The situation is so bizarre that economists have started dusting off theories from the 1980s, like your dad finding his old Duran Duran records and pretending they’re suddenly relevant again. The productivity paradox that once plagued computer adoption in the 1980s has apparently returned, except this time we’ve given the computers guns and told them to make decisions.
CEOs Admit AI Investment Was Bollocks
Thousands of chief executives have finally come clean about what everyone suspected: AI hasn’t done a bloody thing for their bottom line. According to Fortune, these captains of industry have admitted that their massive investments in artificial intelligence have yielded precisely zero impact on employment or productivity.
This confession has resurrected what economists call “the productivity paradox” – a term that sounds like something from a sci-fi novel but is actually just economists admitting they were wrong about computers in the 1980s. Back then, companies invested heavily in IT infrastructure, but productivity statistics showed bugger all improvement. Now history is repeating itself with AI, except this time the computers can write poetry and still can’t figure out how to make a spreadsheet more efficient.
Northern Trust Sees Deflation, Not Revolution
While CEOs are busy admitting their AI investments were about as useful as a chocolate teapot, Northern Trust has taken a more macroeconomic view. The financial services giant has declared that the AI boom will be “massively disinflationary” – financial speak for “this is going to make everything cheaper, but probably not in a good way.”
The logic is brutally simple: if AI isn’t actually making workers more productive, but companies are still investing billions in it, something has to give. Either prices fall as companies try to justify their AI spending, or we’re all just throwing money into a technological black hole while pretending it’s the future.
Barclays Bets on Cybersecurity as AI Goes Rogue
While everyone else is wringing their hands about productivity, Barclays has identified the one area where AI is definitely creating value: new cybersecurity threats. The bank is recommending investors buy cybersecurity stocks as “agentic AI” – which sounds like a villain from a Marvel movie – continues to grow.
Agentic AI refers to artificial intelligence systems that can make decisions and take actions autonomously, which is financial sector code for “we’ve created something that might decide humans are inefficient and need replacing.” Naturally, the first thing these systems will need is robust cybersecurity, because nothing says “trustworthy technology” like an AI that can act independently and potentially go rogue.

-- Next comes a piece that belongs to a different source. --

Relaxed crystal structures

ZrPtGe (Pnma), relaxed in r2SCAN+rVV10:
{"group": "Pnma", "cell": {"a": 6.671, "b": 3.975, "c": 7.68}, "sites": [["Zr", "4c", 0.0273, 0.25, 0.1829], ["Pt", "4c", 0.1441, 0.25, 0.564], ["Ge", "4c", 0.7543, 0.25, 0.6211]]}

The 40-Year-Old Paradox Returns
The fact that economists are reaching back four decades for explanations tells you everything you need to know about the current state of AI. The original productivity paradox emerged when businesses invested heavily in computers throughout the 1970s and 1980s, but official productivity statistics showed minimal improvement.
Economists at the time came up with various explanations – perhaps the benefits were in quality rather than quantity, or maybe it just takes time for technology to show results. Now they’re running through the same mental gymnastics with AI, except this time the technology can generate images of cats wearing hats and still can’t figure out how to reduce your electricity bill.
What This Means for Ordinary People
For the average person, this AI disappointment translates to higher bills and broken promises. Companies have been telling us for years that AI would revolutionise everything from healthcare to customer service, but it turns out the revolution is more like a gentle suggestion that hasn’t quite taken hold.
The disinflationary effect mentioned by Northern Trust could mean cheaper goods and services in the long run, but it could also mean companies cutting corners and laying off workers while their AI systems continue to produce mediocre results. It’s the economic equivalent of buying an expensive coffee machine that makes worse coffee than your old one – you’ve spent the money, but you’re not getting the benefit.
The Future of AI Investment
What happens next is anyone’s guess, but the smart money is on a lot of embarrassed executives trying to explain to shareholders why their AI initiatives haven’t delivered. The cybersecurity angle identified by Barclays might be the only clear winner in this scenario – as AI systems become more complex and autonomous, the attack surface for potential security breaches grows exponentially.
The real question is whether this AI winter will lead to more realistic expectations about what artificial intelligence can actually achieve, or whether we’ll just keep throwing money at the problem and hoping that eventually the computers will figure out how to make themselves useful. Given human nature and the tech industry’s ability to sell impossible dreams, I know which way I’m betting.